Sprint PCS affiliate iPCS Inc. said it plans to acquire fellow affiliate Horizon PCS Inc., creating the third-largest network affiliate.

The deal calls for Horizon shareholders to receive 0.7725 iPCS shares for each Horizon share owned, with iPCS stakeholders owning approximately 57.5 percent of the combined operations after the deal closes later this year. Both companies emerged from bankruptcy protection last year.

The new operations, which will be headquartered in Schaumburg, Ill., will cover more than 11.2 million potential customers and serve 432,000 subscribers. Horizon’s operations cover approximately 7.4 million pops in 11 contiguous states in the Midwest, while iPCS’ current operations cover approximately 7.8 million pops in Illinois, Michigan, Iowa and Nebraska.

“This merger will create the second-largest wireless affiliate of Sprint in terms of covered pops and third largest in terms of subscribers and will serve to improve the company’s profile with Sprint today and in the future,” said Timothy Yager, iPCS president and chief executive officer. “We believe that the combined company will have one of the strongest balance sheets among the Sprint affiliates and a substantial cash position.”

Following the close of the deal, Yager will continue in the same position with the new organization, while current Horizon lead director Robert Katz will become chairman of the board of directors. Horizon and iPCS will also have three members on the company’s board of directors.

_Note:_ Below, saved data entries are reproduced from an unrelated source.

First-principles data

clean (0001) face of Al2O3 in the alpha phase, C atom (bonded to O and Co; one of 2 alike) of intact adsorbed CoCp(CO)2, coverage 0.73 × 10¹⁴ cm⁻² by r2SCAN on r2SCAN+rVV10 geometries => Bader charge on C in the ground state 0.93 e
pristine (-111) facet of m-HfO2, C atom (bonded to O and Mo, and to O of the surface) of intact adsorbed Mo(CO)6, coverage 0.76 × 10¹⁴ cm⁻² by r2SCAN on r2SCAN+rVV10 geometries (remark: less sure, as electrons probably drifted into a level that the hole pulls down) => net Bader charge of the core-ionized carbon atom, core-hole charge included 0.39 e, Bader electrons gained by the adsorbate upon core-hole creation (overestimates the charge transfer) 0.69
clean (111) surface of rhodium, C atom (bonded to 2 O and C) of intact adsorbed EtCOOH, coverage 1.01 × 10¹⁴ cm⁻² by r2SCAN on r2SCAN+rVV10 geometries => Bader charge on C in the ground state 1.56 e, net Bader charge of the core-ionized carbon atom, core-hole charge included 0.36 e, Bader electrons gained by the adsorbate upon core-hole creation (overestimates the charge transfer) 0.88
Ru(0001)-(1×1)-H with H in all fcc hollows, C atom (bonded to 2 H, N and C) of intact adsorbed BuNH2, coverage 0.99 × 10¹⁴ cm⁻² by r2SCAN on r2SCAN+rVV10 geometries => Bader charge on C in the ground state 0.35 e
clean Si-Co-Si trilayer-terminated CoSi2(111), C atom (in CF2; bonded to 2 F, and to Si and Co of the surface) of reacted CF3 (split into CF2 (on Co and Si) and F (on Si)), coverage 0.91 × 10¹⁴ cm⁻² by r2SCAN on r2SCAN+rVV10 geometries (remark: other products may be lower) => Bader charge on C in the ground state 0.56 e, net Bader charge of the core-ionized carbon atom, core-hole charge included 0.01 e, Bader electrons gained by the adsorbate upon core-hole creation (overestimates the charge transfer) 0.94
half-monolayer (2×1) phase of O in triply coordinated sites on Mo(110), C atom (in C8H10O2Ru; bonded to O and Ru, and to 3 Mo of the surface) of reacted tricarbonyl(2,3-dimethylbutadiene)ruthenium (split into C8H10O2Ru (on Mo and O) and CO (on Mo)), coverage 0.89 × 10¹⁴ cm⁻² by r2SCAN on r2SCAN+rVV10 geometries (remark: other products may be lower) => Bader charge on C in the ground state 0.28 e, net Bader charge of the core-ionized carbon atom, core-hole charge included -0.40 e, Bader electrons gained by the adsorbate upon core-hole creation (overestimates the charge transfer) 1.10
4H-silicon carbide, defect pair of an Al dopant on a Si site and an O interstitial defect, 4H host, defect of charge -1 at the Si site having 4 C atoms between 1.88 and 1.89 Å away by r²SCAN => Bader partial charge q on one carbon atom lying 3.2 Å from the defect center -2.75 e, Si Bader charge averaged over 2 atoms located 3.3 Å from the center of the defect 2.74 e, C Bader charge averaged over 2 atoms located 3.4 Å from the center of the defect -2.77 e, Bader partial charge q on one silicon atom lying 3.9 Å from the defect center 2.74 e
a-SiO2 (4.1 Si-CH3/nm²), C atom (in a molecule with no bond to the surface; bonded to 3 H and C; one of 4 alike) of intact adsorbed Si(OEt)4, coverage 0.69 × 10¹⁴ cm⁻² by r2SCAN on r2SCAN+rVV10 geometries (remark: one small patch, and a learned potential made the glass) => Bader charge on C in the ground state 0.00 e, net Bader charge of the core-ionized carbon atom, core-hole charge included -1.12 e, Bader electrons gained by the adsorbate upon core-hole creation (overestimates the charge transfer) 0.04, full span of initial-state C 1s XPS shifts within the set of like atoms (highest − lowest) 0.32 eV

Current Horizon President and CEO William McKell, who is not expected to be part of the new organization, noted the combined companies would have a market capitalization of approximately $500 million that would allow easier access to the capital markets.

The acquisition follows a similar deal by fellow affiliate Alamosa Holdings Inc., which acquired AirGate PCS Inc. earlier this year. The combined deals drop the number of Sprint affiliates down to 10, though analysts predict further consolidation among the network partners and an eventual rollup into Sprint following its pending merger with Nextel Communications Inc.

Just prior to the acquisition announcement, Horizon signed an amendment to its affiliate relationship with Sprint related to back-office billing and service charges, activation fees and wholesale/retail roaming rates.

The amendment, which is retroactive to Jan. 1, calls for Horizon’s current monthly service fee per subscriber to drop to $7 this year and to $6.75 in 2006, and a one-time activation fee of $22 per subscriber for 2005 and 2006 to cover certain acquisition costs.

Sprint will pay Horizon a reciprocal roaming rate of 5.8 cents per minute for voice subscribers through 2006, with the exception of certain markets where the rate will continue at 10 cents per minute through 2011 or upon reaching certain penetration levels. Beginning in 2007, the reciprocal roaming rates and fees for established cash cost per user and cost per gross addition services will change based on an agreed methodology.

In connection with the amendment, Horizon agreed to settlement terms with Sprint regarding several disputed charges for back-office services. The settlement calls for Horizon to pay a portion of the amount disputed, which is estimated at $700,000 and was fully reserved at Dec. 31, 2004.

The settlement also calls for Sprint to acquire Horizon’s network assets and rights to subscribers in Logan, W.V., and the Williamson-Pikeville market for $170,000. Those markets currently include approximately 200 subscribers and 40,000 pops.

“We are excited about the reduced roaming rate structure for Sprint services as well as the new fixed roaming rates, each of which offers significant benefits over the current structure while also simplifying our relationship and providing us with greater long-term predictability,” McKell said. “We are equally pleased that we are able to retain the economic benefit of our 10-cent roaming markets for the foreseeable future.”

Terms of the amendment, which are similar to terms reached between iPCS and Sprint early last year, will transfer to the new iPCS operations.

Sprint has announced a number of similar deals during the past year with its affiliates that followed several lawsuits alleging Sprint’s arbitrary changing of affiliate terms that many of the network partners said led to eventual financial reorganizations and bankruptcy filings.